2. Difference between HashMap and ConcurrentHashMap?
3. Difference between HashMap and Collections.synchronizedMap(HashMap)?
4. Difference between ConcurrentHashMap and Collections.synchronizedMap(HashMap)?
5. Difference between HashMap and HashTable?
6. Difference between HashTable and Collections.synchronized(HashMap)?
7. Impact of random/fixed hashCode() value for key?
8. Using HashMap in non-synchronized code in multi-threaded application?

1. How to design a good key for HashMap

The very basic need for designing a good key is that “we should be able to retrieve the value object back from the map without failure”, right?? Otherwise no matter how fancy data structure you build, it will be of no use. To decide that we have created a good key, we MUST know that “how HashMap works?“. I will leave, how hashmap works, part on you to read from linked post, but in summary it works on principle of Hashing.

Key’s hash code is used primarily in conjunction to its equals() method, for putting a key in map and then searching it back from map. So if hash code of key object changes after we have put a key-value pair in map, then its almost impossible to fetch the value object back from map. It is a case of memory leak. To avoid this, map keys should be immutable. These are few things to create an immutable of class.

This is the main reason why immutable classes like String, Integer or other wrapper classes are a good key object candidate.

But remember that immutability is recommended and not mandatory. If you want to make a mutable object as key in hashmap, then you have to make sure that state change for key object does not change the hash code of object. This can be done by overriding the hashCode() method. Also, key class must honor the hashCode() and equals() methods contract to avoid the undesired and surprising behavior on run time. Read more about this contract in linked post.

A more detailed information is available in here.

2. Difference between HashMap and ConcurrentHashMap

To better visualize the ConcurrentHashMap, let it consider as a group of HashMaps. To get and put key-value pairs from hashmap, you have to calculate the hashcode and look for correct bucket location in array of Collection.Entry. Rest you have read on previous related article on how hashmap works.

In concurrentHashMap, the difference lies in internal structure to store these key-value pairs. ConcurrentHashMap has an addition concept of segments. It will be easier to understand it you think of one segment equal to one HashMap [conceptually]. A concurrentHashMap is divided into number of segments [default 16] on initialization. ConcurrentHashMap allows similar number (16) of threads to access these segments concurrently so that each thread work on a specific segment during high concurrency.

This way, if when your key-value pair is stored in segment 10; code does not need to block other 15 segments additionally. This structure provides a very high level of concurrency.

ConcurrentHashMap Internal Structure
ConcurrentHashMap Internal Structure

In other words, ConcurrentHashMap uses a multitude of locks, each lock controls one segment of the map. When setting data in a particular segment, the lock for that segment is obtained. So essentially update operations are synchronized.
When getting data, a volatile read is used without any synchronization. If the volatile read results in a miss, then the lock for that segment is obtained and entry is again searched in synchronized block.
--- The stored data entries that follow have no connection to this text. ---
Relaxed structures: P-3m1 SnS2(0001) on R-3m Sr2NI(10-11)

11 cells of SnS2(0001) on 4 of Sr2NI(10-11), with [5-4-10] along [2-31-1]; the film is strained by +2.5% and −4.7% in the plane and +1.1% along its normal. The learned potential PET-MAD placed the film on the substrate, for up to three pairs of terminations. DFT then relaxed up to 6 Å on each side of the interface, with the rest of the substrate held and the rest of the film rigid, and the same atoms of each slab alone.

The interface (24 I, 24 N, 88 S, 44 Sn and 48 Sr atoms), relaxed in r2SCAN+rVV10:
228
Lattice="6.0041 7.7979 0 -10.0068 7.7979 0 0 0 57.6" pbc="T T F"
I 0.003 1.521 6.636
I -1.998 9.319 6.636
Sr -1.918 3.883 8.047
Sr -3.92 11.68 8.047
Sr 1.929 3.887 8.059
Sr -0.072 11.685 8.059
N -3.999 5.041 9.076
N -0.005 5.08 9.112
N -6 12.839 9.076
N -2.006 12.877 9.112
Sr -2.008 6.699 9.72
Sr -4.01 14.497 9.72
Sr -5.993 6.632 9.873
Sr 2.013 6.632 9.873
I -7.982 9.332 10.44
I -4.022 9.332 10.437
I 0.023 9.332 10.44
I 3.984 9.332 10.437
Sr -3.976 4.242 11.417
Sr -0.025 4.256 11.444
Sr -5.977 12.04 11.417
Sr -2.026 12.054 11.444
N -6.006 5.767 12.334
N -2.002 5.765 12.345
N 1.999 5.767 12.334
N -4.003 13.563 12.345
Sr -8.005 7.214 13.241
Sr -4.003 7.214 13.241
Sr 0 7.214 13.241
Sr 4.003 7.214 13.241
I 0 2.101 14.007
I -6.004 9.899 14.007
I -2.001 9.899 14.007
I 2.001 9.899 14.007
Sr -6.004 4.786 14.773
Sr -2.001 4.786 14.773
Sr 2.001 4.786 14.773
Sr -4.003 12.584 14.773
N -8.005 6.257 15.721
N -4.003 6.257 15.721
N 0 6.257 15.721
N 4.003 6.257 15.721
Sr -6.004 7.728 16.669
Sr -2.001 7.728 16.669
Sr 2.001 7.728 16.669
Sr -4.003 15.526 16.669
I -2.001 2.615 17.435
I 2.001 2.615 17.435
I -4.003 10.413 17.435
I 0 10.413 17.435
Sr -4.003 5.299 18.201
Sr 0 5.299 18.201
Sr 4.003 5.299 18.201
Sr -2.001 13.097 18.201
N -6.004 6.771 19.149
N -2.001 6.771 19.149
N 2.001 6.771 19.149
N -4.003 14.568 19.149
Sr -8.005 8.242 20.097
Sr -4.003 8.242 20.097
Sr 0 8.242 20.097
Sr 4.003 8.242 20.097
I -4.003 3.128 20.863
I 0 3.129 20.863
I -6.004 10.926 20.863
I -2.001 10.926 20.863
Sr -6.004 5.813 21.63
Sr -2.001 5.813 21.63
Sr 2.001 5.813 21.63
Sr -4.003 13.611 21.63
N -8.007 7.254 22.52
N -3.999 7.255 22.54
N -0.005 7.256 22.521
N 4.001 7.26 22.538
Sr 0.007 0.981 23.489
Sr -6.009 8.764 23.497
Sr -1.999 8.79 23.523
Sr 1.988 8.779 23.506
I -2.063 3.613 24.341
I 2.069 3.621 24.313
I -4.079 11.439 24.315
I 0.057 11.427 24.357
Sr -4.004 6.314 25.004
Sr -0.001 6.276 25.039
Sr 4 6.344 25.028
Sr -8.015 6.273 25.119
N -0.009 0.084 25.793
N -2.009 7.806 25.805
N -6.006 7.898 25.807
N 2.017 7.9 25.808
Sr -8.061 9.046 26.945
Sr -3.969 8.869 27.105
Sr -0.065 8.87 27.093
Sr 4.085 8.991 27.056
I 0.04 3.988 27.446
I -2.075 11.559 27.447
S -0.994 2.349 30.119
S -4.191 3.84 30.058
S 2.213 4.578 30.076
S -1.111 6.029 30.078
S -4.388 7.424 30.071
S 1.973 8.121 30.061
S -7.687 8.832 30.109
S -1.264 9.489 30.098
S -4.601 10.905 30.068
S -1.412 13.188 30.14
S -4.749 14.504 30.061
Sn 0.066 4.315 31.52
Sn -3.567 12.825 31.549
Sn 0.199 0.747 31.644
Sn -3.2 5.726 31.556
Sn 3.159 6.424 31.57
Sn -0.144 7.844 31.639
Sn -3.42 9.267 31.598
Sn 2.943 9.97 31.622
Sn -6.676 10.713 31.6
Sn -0.282 11.43 31.559
Sn -6.506 7.154 31.668
S 1.208 2.652 33.041
S -2.025 4.055 33.027
S 1.054 6.161 33.044
S -2.397 11.141 33.015
S -5.269 5.46 33.066
S -8.631 6.888 33.1
S -2.264 7.596 33.077
S 4.086 8.266 33.092
S -5.524 9.022 33.079
S 0.842 9.741 33.067
S -5.651 12.558 33.053
S -0.849 2.316 36.112
S -4.124 3.734 36.112
S 2.244 4.443 36.112
S -1.031 5.861 36.112
S -4.306 7.279 36.112
S 2.062 7.987 36.112
S -7.581 8.696 36.112
S -1.213 9.405 36.112
S -4.488 10.823 36.112
S -1.395 12.95 36.112
S -4.67 14.368 36.112
Sn 0.308 0.656 37.593
Sn 0.126 4.201 37.593
Sn -3.149 5.618 37.593
Sn 3.219 6.327 37.593
Sn -6.424 7.036 37.593
Sn -0.056 7.745 37.593
Sn -3.331 9.163 37.593
Sn 3.037 9.872 37.593
Sn -6.606 10.581 37.593
Sn -0.238 11.29 37.593
Sn -3.512 12.707 37.593
S 1.283 2.54 39.072
S -1.992 3.958 39.072
S -5.266 5.375 39.072
S 1.101 6.084 39.072
S -8.541 6.793 39.072
S -2.174 7.502 39.072
S 4.194 8.211 39.072
S -5.448 8.92 39.072
S 0.92 9.629 39.072
S -2.355 11.047 39.072
S -5.63 12.465 39.072
S -0.849 2.316 42.105
S -4.124 3.734 42.105
S 2.244 4.443 42.105
S -1.031 5.861 42.105
S -4.306 7.279 42.105
S 2.062 7.987 42.105
S -7.581 8.696 42.105
S -1.213 9.405 42.105
S -4.488 10.823 42.105
S -1.395 12.95 42.105
S -4.67 14.368 42.105
Sn 0.308 0.656 43.586
Sn 0.126 4.201 43.586
Sn -3.149 5.618 43.586
Sn 3.219 6.327 43.586
Sn -6.424 7.036 43.586
Sn -0.056 7.745 43.586
Sn -3.331 9.163 43.586
Sn 3.037 9.872 43.586
Sn -6.606 10.581 43.586
Sn -0.238 11.29 43.586
Sn -3.512 12.707 43.586
S 1.283 2.54 45.065
S -1.992 3.958 45.065
S -5.266 5.375 45.065
S 1.101 6.084 45.065
S -8.541 6.793 45.065
S -2.174 7.502 45.065
S 4.194 8.211 45.065
S -5.448 8.92 45.065
S 0.92 9.629 45.065
S -2.355 11.047 45.065
S -5.63 12.465 45.065
S -0.775 2.215 48.086
S -4.05 3.633 48.086
S 2.318 4.342 48.086
S -0.957 5.76 48.086
S -4.232 7.178 48.086
S 2.136 7.886 48.086
S -7.507 8.595 48.086
S -1.139 9.304 48.086
S -4.414 10.722 48.086
S -1.321 12.849 48.086
S -4.596 14.267 48.086
Sn 0.383 0.551 49.565
Sn 0.201 4.095 49.565
Sn -3.074 5.513 49.565
Sn 3.294 6.222 49.565
Sn -6.349 6.931 49.565
Sn 0.019 7.64 49.565
Sn -3.256 9.058 49.565
Sn 3.112 9.767 49.565
Sn -6.531 10.475 49.565
Sn -0.163 11.184 49.565
Sn -3.438 12.602 49.565
S 1.361 2.433 51.045
S -1.914 3.851 51.045
S -5.189 5.268 51.045
S 1.179 5.977 51.045
S -8.464 6.686 51.045
S -2.096 7.395 51.045
S 4.272 8.104 51.045
S -5.371 8.813 51.045
S 0.997 9.522 51.045
S -2.278 10.94 51.045
S -5.553 12.357 51.045

The strained slab of P-3m1 SnS2(0001) alone (88 S and 44 Sn atoms), relaxed in r2SCAN+rVV10:
132
Lattice="6.0041 7.7979 0 -10.0068 7.7979 0 0 0 34.56" pbc="T T F"
S -0.952 2.444 6.826
S -4.227 3.862 6.826
S 2.141 4.571 6.826
S -1.134 5.989 6.826
S -4.409 7.407 6.826
S 1.959 8.116 6.826
S -7.684 8.824 6.826
S -1.316 9.533 6.826
S -4.591 10.951 6.826
S -1.498 13.078 6.826
S -4.773 14.496 6.826
Sn 0.207 0.782 8.305
Sn 0.025 4.327 8.305
Sn -3.25 5.745 8.305
Sn 3.118 6.454 8.305
Sn -6.525 7.162 8.305
Sn -0.157 7.871 8.305
Sn -3.432 9.289 8.305
Sn 2.936 9.998 8.305
Sn -6.707 10.707 8.305
Sn -0.339 11.416 8.305
Sn -3.614 12.834 8.305
S 1.183 2.663 9.785
S -2.091 4.081 9.785
S -5.367 5.498 9.785
S 1.002 6.207 9.785
S -8.641 6.916 9.785
S -2.273 7.625 9.785
S 4.094 8.334 9.785
S -5.548 9.043 9.785
S 0.819 9.752 9.785
S -2.455 11.17 9.785
S -5.73 12.587 9.785
S -0.871 2.332 12.802
S -4.146 3.749 12.802
S 2.222 4.458 12.802
S -1.053 5.876 12.802
S -4.328 7.294 12.802
S 2.04 8.003 12.802
S -7.603 8.712 12.802
S -1.235 9.421 12.802
S -4.51 10.838 12.802
S -1.417 12.965 12.802
S -4.692 14.383 12.802
Sn 0.286 0.671 14.283
Sn 0.104 4.216 14.283
Sn -3.171 5.634 14.283
Sn 3.197 6.343 14.283
Sn -6.446 7.052 14.283
Sn -0.078 7.76 14.283
Sn -3.353 9.178 14.283
Sn 3.015 9.887 14.283
Sn -6.628 10.596 14.283
Sn -0.26 11.305 14.283
Sn -3.535 12.723 14.283
S 1.261 2.555 15.761
S -2.014 3.973 15.761
S -5.289 5.391 15.761
S 1.079 6.1 15.761
S -8.564 6.809 15.761
S -2.196 7.518 15.761
S 4.172 8.227 15.761
S -5.471 8.935 15.761
S 0.897 9.644 15.761
S -2.378 11.062 15.761
S -5.653 12.48 15.761
S -0.871 2.332 18.794
S -4.146 3.749 18.794
S 2.222 4.458 18.794
S -1.053 5.876 18.794
S -4.328 7.294 18.794
S 2.04 8.003 18.794
S -7.603 8.712 18.794
S -1.235 9.421 18.794
S -4.51 10.838 18.794
S -1.417 12.965 18.794
S -4.692 14.383 18.794
Sn 0.286 0.671 20.275
Sn 0.104 4.216 20.275
Sn -3.171 5.634 20.275
Sn 3.197 6.343 20.275
Sn -6.446 7.052 20.275
Sn -0.078 7.76 20.275
Sn -3.353 9.178 20.275
Sn 3.015 9.887 20.275
Sn -6.628 10.596 20.275
Sn -0.26 11.305 20.275
Sn -3.535 12.723 20.275
S 1.261 2.555 21.754
S -2.014 3.973 21.754
S -5.289 5.391 21.754
S 1.079 6.1 21.754
S -8.564 6.809 21.754
S -2.196 7.518 21.754
S 4.172 8.227 21.754
S -5.471 8.935 21.754
S 0.897 9.644 21.754
S -2.378 11.062 21.754
S -5.653 12.48 21.754
S -0.797 2.231 24.776
S -4.072 3.648 24.776
S 2.296 4.357 24.776
S -0.979 5.775 24.776
S -4.254 7.193 24.776
S 2.114 7.902 24.776
S -7.529 8.611 24.776
S -1.161 9.32 24.776
S -4.436 10.737 24.776
S -1.343 12.864 24.776
S -4.618 14.282 24.776
Sn 0.361 0.566 26.255
Sn 0.179 4.111 26.255
Sn -3.096 5.529 26.255
Sn 3.272 6.237 26.255
Sn -6.371 6.946 26.255
Sn -0.003 7.655 26.255
Sn -3.278 9.073 26.255
Sn 3.09 9.782 26.255
Sn -6.553 10.491 26.255
Sn -0.185 11.2 26.255
Sn -3.46 12.618 26.255
S 1.339 2.448 27.734
S -1.936 3.866 27.734
S -5.211 5.284 27.734
S 1.157 5.993 27.734
S -8.486 6.702 27.734
S -2.118 7.411 27.734
S 4.25 8.119 27.734
S -5.393 8.828 27.734
S 0.975 9.537 27.734
S -2.3 10.955 27.734
S -5.575 12.373 27.734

3. Difference between HashMap and Collections.synchronizedMap(HashMap)

It’s easy question, right !! HashMap is non-synchronized and Collections.synchronizedMap() returns a wrapped instance of HashMap which has all get, put methods synchronized.

Essentially, Collections.synchronizedMap() returns the reference of internally created inner-class “SynchronizedMap”, which contains key-value pairs of input HashMap, passed as argument.

This instance of inner class has nothing to do with original parameter HashMap instance and is completely independent.

4. Difference between ConcurrentHashMap and Collections.synchronizedMap( HashMap )

This one is slightly tougher. Both are synchronized version of HashMap, with difference in their core functionality and internal structure.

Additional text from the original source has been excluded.